The unusual focus on this single issue at such a high level was clearly an effort by the White House to make the case that Mr. Obama was putting American jobs and competitiveness at the top of the agenda in a relationship that has endured strains in recent weeks on everything from territorial disputes to sanctions against Iran and North Korea.
Democrats in Congress are threatening to pass legislation before the midterm elections that would slap huge tariffs on Chinese goods to undermine the advantages Beijing has enjoyed from a currency, the renminbi, that experts say is artificially weakened by 20 to 25 percent.
Somehow this was written with words like "competitiveness" and "artificially weakened" to hide the fact that what we are talking about is raising prices to American consumers (by as much as 20-25%, one infers from the last paragraph). Not only would this make Chinese goods more expensive, but it would reduce the downward price pressure on goods made elsewhere.

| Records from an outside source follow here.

First-principles data

With r²SCAN+U, we obtain for rutile-type FeF₂ (remark: without scattering by spins) an a-axis lattice thermal conductivity κ_lat at 300 K (r2SCAN+U, phonon BTE) of 8.05 W/(m·K), a κ_lat,b (300 K, BTE, r²SCAN+U) of 8.05 W/(m·K), a r²SCAN+U Boltzmann transport lattice thermal conductivity κ_lat along [001] at 300 K of 11.24 W/(m·K), a lattice thermal conductivity along the most conductive direction at 300 K (BTE, r2SCAN+U) of 11.24 W/(m·K) and an orientation-averaged κ_ph at 300 K with all elements monoisotopic (Boltzmann transport, r2SCAN with a Hubbard U correction) of 9.13 W/(m·K).

Calculations on monoclinic Ti₃V₂O₉ [C2/c] with r²SCAN+U (remark: without scattering by spins) yield an a-axis lattice thermal conductivity κ_lat at 300 K (r2SCAN+U, phonon BTE) of 6.60 W/(m·K), a κ_lat,b (300 K, BTE, r²SCAN+U) of 6.36 W/(m·K), a r²SCAN+U Boltzmann transport lattice thermal conductivity κ_lat along [001] at 300 K of 6.62 W/(m·K), a lattice thermal conductivity along the most conductive direction at 300 K (BTE, r2SCAN+U) of 6.91 W/(m·K) and an orientation-averaged κ_ph at 300 K with all elements monoisotopic (Boltzmann transport, r2SCAN with a Hubbard U correction) of 6.58 W/(m·K).

Calculations on rhombohedral CuFeO₃ [R3̄] with r²SCAN+U (remark: without scattering by spins) yield an a-axis lattice thermal conductivity κ_lat at 300 K (r2SCAN+U, phonon BTE) of 14.62 W/(m·K), a κ_lat,b (300 K, BTE, r²SCAN+U) of 14.62 W/(m·K), a r²SCAN+U Boltzmann transport lattice thermal conductivity κ_lat along [001] at 300 K of 16.37 W/(m·K), a lattice thermal conductivity along the most conductive direction at 300 K (BTE, r2SCAN+U) of 16.37 W/(m·K) and an orientation-averaged κ_ph at 300 K with all elements monoisotopic (Boltzmann transport, r2SCAN with a Hubbard U correction) of 15.30 W/(m·K).

With r²SCAN+U, we obtain for monoclinic LiNi₃AlO₅ [C2/m] (remark: without scattering by spins) an a-axis lattice thermal conductivity κ_lat at 300 K (r2SCAN+U, phonon BTE) of 13.19 W/(m·K), a κ_lat,b (300 K, BTE, r²SCAN+U) of 8.96 W/(m·K), a r²SCAN+U Boltzmann transport lattice thermal conductivity κ_lat along [001] at 300 K of 11.70 W/(m·K), a lattice thermal conductivity along the most conductive direction at 300 K (BTE, r2SCAN+U) of 13.23 W/(m·K) and an orientation-averaged κ_ph at 300 K with all elements monoisotopic (Boltzmann transport, r2SCAN with a Hubbard U correction) of 11.28 W/(m·K).

Calculations on orthorhombic LiMnVO₄ [Cmcm] with r²SCAN+U (remark: without scattering by spins) yield an a-axis lattice thermal conductivity κ_lat at 300 K (r2SCAN+U, phonon BTE) of 6.08 W/(m·K), a κ_lat,b (300 K, BTE, r²SCAN+U) of 5.57 W/(m·K), a r²SCAN+U Boltzmann transport lattice thermal conductivity κ_lat along [001] at 300 K of 6.98 W/(m·K), a lattice thermal conductivity along the most conductive direction at 300 K (BTE, r2SCAN+U) of 6.98 W/(m·K) and an orientation-averaged κ_ph at 300 K with all elements monoisotopic (Boltzmann transport, r2SCAN with a Hubbard U correction) of 6.23 W/(m·K).

Calculations on orthorhombic LiNiSbO₄ [Imma] with r²SCAN+U (remark: without scattering by spins) yield an a-axis lattice thermal conductivity κ_lat at 300 K (r2SCAN+U, phonon BTE) of 13.10 W/(m·K), a κ_lat,b (300 K, BTE, r²SCAN+U) of 20.93 W/(m·K), a r²SCAN+U Boltzmann transport lattice thermal conductivity κ_lat along [001] at 300 K of 13.26 W/(m·K), a lattice thermal conductivity along the most conductive direction at 300 K (BTE, r2SCAN+U) of 20.93 W/(m·K) and an orientation-averaged κ_ph at 300 K with all elements monoisotopic (Boltzmann transport, r2SCAN with a Hubbard U correction) of 16.05 W/(m·K).

With r²SCAN+U, we obtain for monoclinic Li₃CuFe₂O₆ [C2/m] (remark: without scattering by spins) an a-axis lattice thermal conductivity κ_lat at 300 K (r2SCAN+U, phonon BTE) of 6.69 W/(m·K), a κ_lat,b (300 K, BTE, r²SCAN+U) of 11.46 W/(m·K), a r²SCAN+U Boltzmann transport lattice thermal conductivity κ_lat along [001] at 300 K of 5.86 W/(m·K), a lattice thermal conductivity along the most conductive direction at 300 K (BTE, r2SCAN+U) of 11.46 W/(m·K) and an orientation-averaged κ_ph at 300 K with all elements monoisotopic (Boltzmann transport, r2SCAN with a Hubbard U correction) of 8.45 W/(m·K).

With r²SCAN+U, we obtain for monoclinic SrCuCdF₇ [P2₁/c] (remark: without scattering by spins) an a-axis lattice thermal conductivity κ_lat at 300 K (r2SCAN+U, phonon BTE) of 0.88 W/(m·K), a κ_lat,b (300 K, BTE, r²SCAN+U) of 0.96 W/(m·K), a r²SCAN+U Boltzmann transport lattice thermal conductivity κ_lat along [001] at 300 K of 0.98 W/(m·K), a lattice thermal conductivity along the most conductive direction at 300 K (BTE, r2SCAN+U) of 1.00 W/(m·K) and an orientation-averaged κ_ph at 300 K with all elements monoisotopic (Boltzmann transport, r2SCAN with a Hubbard U correction) of 0.94 W/(m·K).

Calculations on cubic MgMo₂O₄ [Fd3̄m] with r²SCAN+U+rVV10 (remark: without scattering by spins) yield an a-axis lattice thermal conductivity κ_lat at 300 K (r2SCAN+U, phonon BTE) of 29.27 W/(m·K), a κ_lat,b (300 K, BTE, r²SCAN+U) of 29.27 W/(m·K), a r²SCAN+U Boltzmann transport lattice thermal conductivity κ_lat along [001] at 300 K of 29.27 W/(m·K), an orientation-averaged κ_ph at 300 K with all elements monoisotopic (Boltzmann transport, r2SCAN with a Hubbard U correction) of 31.35 W/(m·K) and a lattice thermal conductivity along the most conductive direction at 300 K (BTE, r2SCAN+U) of 29.27 W/(m·K).

Calculations on Sr6MnSc(BO3)6 [P-1] with r²SCAN+U (remark: without scattering by spins) yield an a-axis lattice thermal conductivity κ_lat at 300 K (r2SCAN+U, phonon BTE) of 2.22 W/(m·K), a κ_lat,b (300 K, BTE, r²SCAN+U) of 2.25 W/(m·K), a r²SCAN+U Boltzmann transport lattice thermal conductivity κ_lat along [001] at 300 K of 2.19 W/(m·K), a lattice thermal conductivity along the most conductive direction at 300 K (BTE, r2SCAN+U) of 2.61 W/(m·K) and an orientation-averaged κ_ph at 300 K with all elements monoisotopic (Boltzmann transport, r2SCAN with a Hubbard U correction) of 2.31 W/(m·K).

With r²SCAN+U, we obtain for CaNiP2O7 [P-1] (remark: without scattering by spins) an a-axis lattice thermal conductivity κ_lat at 300 K (r2SCAN+U, phonon BTE) of 2.16 W/(m·K), a κ_lat,b (300 K, BTE, r²SCAN+U) of 2.53 W/(m·K), a r²SCAN+U Boltzmann transport lattice thermal conductivity κ_lat along [001] at 300 K of 1.81 W/(m·K), a lattice thermal conductivity along the most conductive direction at 300 K (BTE, r2SCAN+U) of 2.59 W/(m·K) and an orientation-averaged κ_ph at 300 K with all elements monoisotopic (Boltzmann transport, r2SCAN with a Hubbard U correction) of 2.17 W/(m·K).

Calculations on ferberite (FeWO₄) with r²SCAN+U (remark: without scattering by spins) yield an a-axis lattice thermal conductivity κ_lat at 300 K (r2SCAN+U, phonon BTE) of 4.93 W/(m·K), a κ_lat,b (300 K, BTE, r²SCAN+U) of 3.55 W/(m·K), a r²SCAN+U Boltzmann transport lattice thermal conductivity κ_lat along [001] at 300 K of 7.23 W/(m·K), a lattice thermal conductivity along the most conductive direction at 300 K (BTE, r2SCAN+U) of 7.51 W/(m·K) and an orientation-averaged κ_ph at 300 K with all elements monoisotopic (Boltzmann transport, r2SCAN with a Hubbard U correction) of 5.25 W/(m·K).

Which of course is the whole point, because this is a narrow special interest issue putting a few vocal industries interests over those of the broader group of American consumers. How many of us are consumers? How many of us work for service and manufacturing and retail businesses that buy Chinese goods? Now, how many of us work for a product business that competes directly with Chinese manufacturers? The first two groups dwarf the second, but Obama is just as beholden to these interests as was Bush.